### Required work
Answer these questions from the article on cleaning up after Hurricane Dorian.
1. How much of the apple crop at Spurr Brothers is on the ground, according to Lisa Jenereaux?
2. How many strawberry plants will Charles Keddy harvest in the next 10 days?
3. What range of wind speeds did Prince Edward Island face?

Cleaning up after Hurricane Dorian

Workers picked apples on the Stirling farm in the Wolfville, Nova Scotia  area a day before Hurricane Dorian arrived. The storm downed power lines and caused washouts. Stirling Farm photo by Robert Short, CBC.

A day after Hurricane Dorian blew out to the North Atlantic sea, Maritime growers are evaluating losses by crop and geography. 

 

For Lisa Jenereaux, Spurr Brothers at Melvern Square, Nova Scotia, the news was discouraging for 100 acres of apples. “At least 30 per cent of our apple crop is on the ground,” she said. “Quality will be the big issue.”

 

“It’s seems we’ve been hit hard lately,” said Jenereaux. “We were quite hopeful that this would be one of our largest apple crops.”  

 

She was quick to add that the situation on her farm might not be the same in the entire Annapolis Valley. Assessments are still underway.    

 

As of noon Monday, September 9, the farm was still without power, complicating shipment of another commodity:  potatoes. With a warehouse in the dark, she was struggling to source a reefer that could come in to take potatoes to market. 

 

About 30 minutes to the east, Charles Keddy, C.O. Keddy Nursery, Kentville, Nova Scotia was one of many who was “electricity-free” from Saturday September 7 until 6 pm Sunday September 8.  

 

“We’re coping the best we can,” said Keddy, while taking several calls on another line. “We have many wash-outs and culverts that have been taken out.”

 

He put the situation into broader perspective, saying that the area had received more than 137 mm of rain over a 10-day period. In the next 10 days, Keddy will be harvesting 10.5 million strawberry plants to ship to Florida. The scramble is to be ready to fulfill orders.

 

Prince Edward Island also felt the brunt of winds that ranged from 100 km per hour to 130 km per hour.

### Information
| crystal | symmetry | functional | real part ε1 of the complex permittivity for 633 nm light |
|---|---|---|---|
| Nb2AlAu | P4/mmm | ML-DFT-r2SCAN | -2.6 |
| CuPt₂ | P3̄m1, No. 164 | ML-DFT-r2SCAN | -16.2 |
| LaIr5Si2 | Immm | ML-DFT-r2SCAN | -0.2 |
| Rh₉Ni₅Cu₄La₂ | P3m1, No. 156 | ML-DFT-r2SCAN | -10.5 |
| AlPt₆Ca | Cm, No. 8 | ML-DFT-r2SCAN | -5.0 |
| RhPdCd₇Mn₆Nd₂ | P4/mmm, No. 123 | ML-DFT-r2SCAN | -4.6 |
| Ir₈MgLa₃ | R3m, No. 160 | ML-DFT-r2SCAN | -13.3 |
| Rh₃Zn₂₇Sc₃Sr₂ | P6̄2m, No. 189 | ML-DFT-r2SCAN | -9.8 |
| Al₄ScAg | P2/c, No. 13 | ML-DFT-r2SCAN | -7.2 |
| Sc₂GeIr | P3̄m1, No. 164 | ML-DFT-r2SCAN | 1.5 |
| Y₂Ni₄ZrHf | P6̄m2, No. 187 | ML-DFT-r2SCAN | -0.1 |
| ZnVBa₂ | P4/mmm, No. 123 | ML-DFT-r2SCAN | -3.3 |
| Ga₄Nb₂Y | I4/mmm, No. 139 | ML-DFT-r2SCAN | 6.6 |
| ScCoRuGe | F-43m | ML-DFT-r2SCAN | 8.0 |
| SiPt₃Zn | I4/mcm, No. 140 | ML-DFT-r2SCAN | -0.1 |
| Sn₄Zr₂Ca₃ | C2/m, No. 12 | ML-DFT-r2SCAN | 6.0 |
| InRuCoZr | F4̄3m, No. 216 | ML-DFT-r2SCAN | 7.5 |
| Mg6PdTl12 | R-3 | ML-DFT-r2SCAN | -27.6 |
| Pd2Pt3Zn | Pnnm | ML-DFT-r2SCAN | -16.2 |
| Au₃IrMg₄ | Fmm2, No. 42 | ML-DFT-r2SCAN | -13.1 |
| LaCu7Zn5 | Imm2 | ML-DFT-r2SCAN | -14.8 |
| Co₉Ga₄Zn₂Ti₆ | I23, No. 197 | ML-DFT-r2SCAN | 12.7 |
| Pt3FeP | C2/m | ML-DFT-r2SCAN | -1.4 |
| La4SiPTe2 | P2/m | ML-r2SCAN+rVV10 | 6.3 |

### Response to this task
1. At least 30 per cent
2. 10.5 million
3. From 100 km per hour to 130 km per hour